How does permuting rows and columns change the eigenvectors of a matrix?

Question

Let $A\in\mathbb{R}^{n\times n}$ be any matrix and let $P\in\mathbb{R}^{n\times n}$ be a permutation matrix.

Left multiplication of $A$ by $P$ corresponds to permuting the rows of $P$. On the other hand, right multiplication of $A$ by $P$ corresponds to permuting the columns of $P$. However, I'm not sure how these operations affect the eigenvalues and eigenvectors.

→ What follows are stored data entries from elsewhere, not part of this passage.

Rough figures, taken from calculations and perturbed at random.

We report the approximate HSE06 partition energy (inside Si0.5Ge0.5 less inside Si) for Se incorporated on Ge or Si sites at the boundary between the Si<sub>0.5</sub>Ge<sub>0.5</sub> layer and the underlying Si(001) (incorporated dose: 1.69x10^14 at/cm2) (remark: the alloy is an ordered stand-in) as about 0.09 eV.
[approximate HSE06] The binding energy (positive if they attract) (between neutral defects) for the yttrium-hafnium pair (Y<sub>Al</sub>–Hf<sub>Al</sub>) in alpha-Al<sub>2</sub>O<sub>3</sub> (#167) is 0.12 eV.
Evaluating the segregation energy (from the interior of GaAs) for P in place of As at the interface of In0.25Ga0.75As on GaAs(001) (0.78×10¹⁴ per cm²) with approximate r2SCAN gives -0.01 eV.
In the case of C in place of Ge or Si at the interface of Si0.75Ge0.25 on Si(001) (1.69×10¹⁴ per cm²) (remark: the alloy is an ordered stand-in), the segregation energy (from the interior of Si0.75Ge0.25) from approximate HSE06 is -0.04 eV.
Checked the approximate r2SCAN solute-vacancy binding energy (positive if they attract) for diffusion of the Cr<sub>Pt</sub>-Vac<sub>Pt</sub> complex in cubic Pt (#225, fcc) (remark: In r2SCAN the guest polarises the host, so that the supercell has 14 Bohr magnetons at the lowest form, and 8 at the saddle) and got 0.04 eV.
Approximate r2SCAN migration barrier (along [1 0 1]) for manganese hopping between interstitial positions in monoclinic ZrO<sub>2</sub> (#14, monoclinic, +2 charge state, unpaired electrons: 3) (remark: If the spin changes on the way, to 5 unpaired electrons, the barrier in r2SCAN could be as low as 2.84 eV; If the spin changes on the way, to 5 unpaired electrons, the barrier in HSE06 could be as low as 2.46 eV): 3.25 eV.
Within approximate r2SCAN+rVV10, the unrelaxed work of separation for a TaS<sub>2</sub> contact to ML Bi<sub>2</sub>Se<sub>3</sub> comes to 0.4 J/m².
Checked the approximate r2SCAN+rVV10 with HSE06 band edges electron barrier from the lower sheet into the upper for the GeH/MoSSe vdW heterojunction and got about 0.86 eV.
System: a Zr<sub>5</sub>Si<sub>3</sub>(0001)/Ge<sub>2</sub>As<sub>2</sub>Te<sub>5</sub>(0001) Schottky contact (remark: this method failed a lab check: a barrier's change between two metals on one substrate); functional: approximate r2SCAN+rVV10 with HSE06 band edges; hole barrier: -0.22 eV.
Method: approximate r2SCAN; property: shift of the band offsets (In0.25Ga0.75As less GaAs); structure: Al replacing Ga or In at the interface of In<sub>0.25</sub>Ga<sub>0.75</sub>As grown on GaAs(001) (incorporated dose: 0.78x10^14 at/cm2); value: 0.0 eV.
Checked the approximate r2SCAN with hybrid band edges hole barrier for Ta<sub>0.8</sub>Mg<sub>0.2</sub>O<sub>2.2</sub>/Si (remark: a learned potential made the glass; this method failed its lab check) and got 3.69 eV.
Approximate r2SCAN (VASP, relaxed) segregation energy from the bulk for the Al-doped a-Ni<sub>0.50</sub>Si<sub>0.50</sub>/Si contact (sample 1, dopant on Si site 1 in plane 3, with 4 Si neighbors): about -0.92 eV.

In other words, how are the eigenvalues and eigenvectors of $A$, $PA$, and $AP$ related or not?

Answer 1

Well, we first note that the eigenvalues do change, just consider a quick example: $$ A=\begin{pmatrix}-1 &0\\0&1\end{pmatrix} \Rightarrow \lambda_{1,2}=\pm1, \text{ while } PA=\begin{pmatrix}0&1\\-1&0\end{pmatrix} \Rightarrow \lambda_{1,2}=\pm i$$ However, the product of all the eingenvalues (counting multiplicity) will only change its signal when applying a permutation (or will not change at all if you have a even permutation). That's true because the determinant of a matrix is equal to the product of its eigenvalues.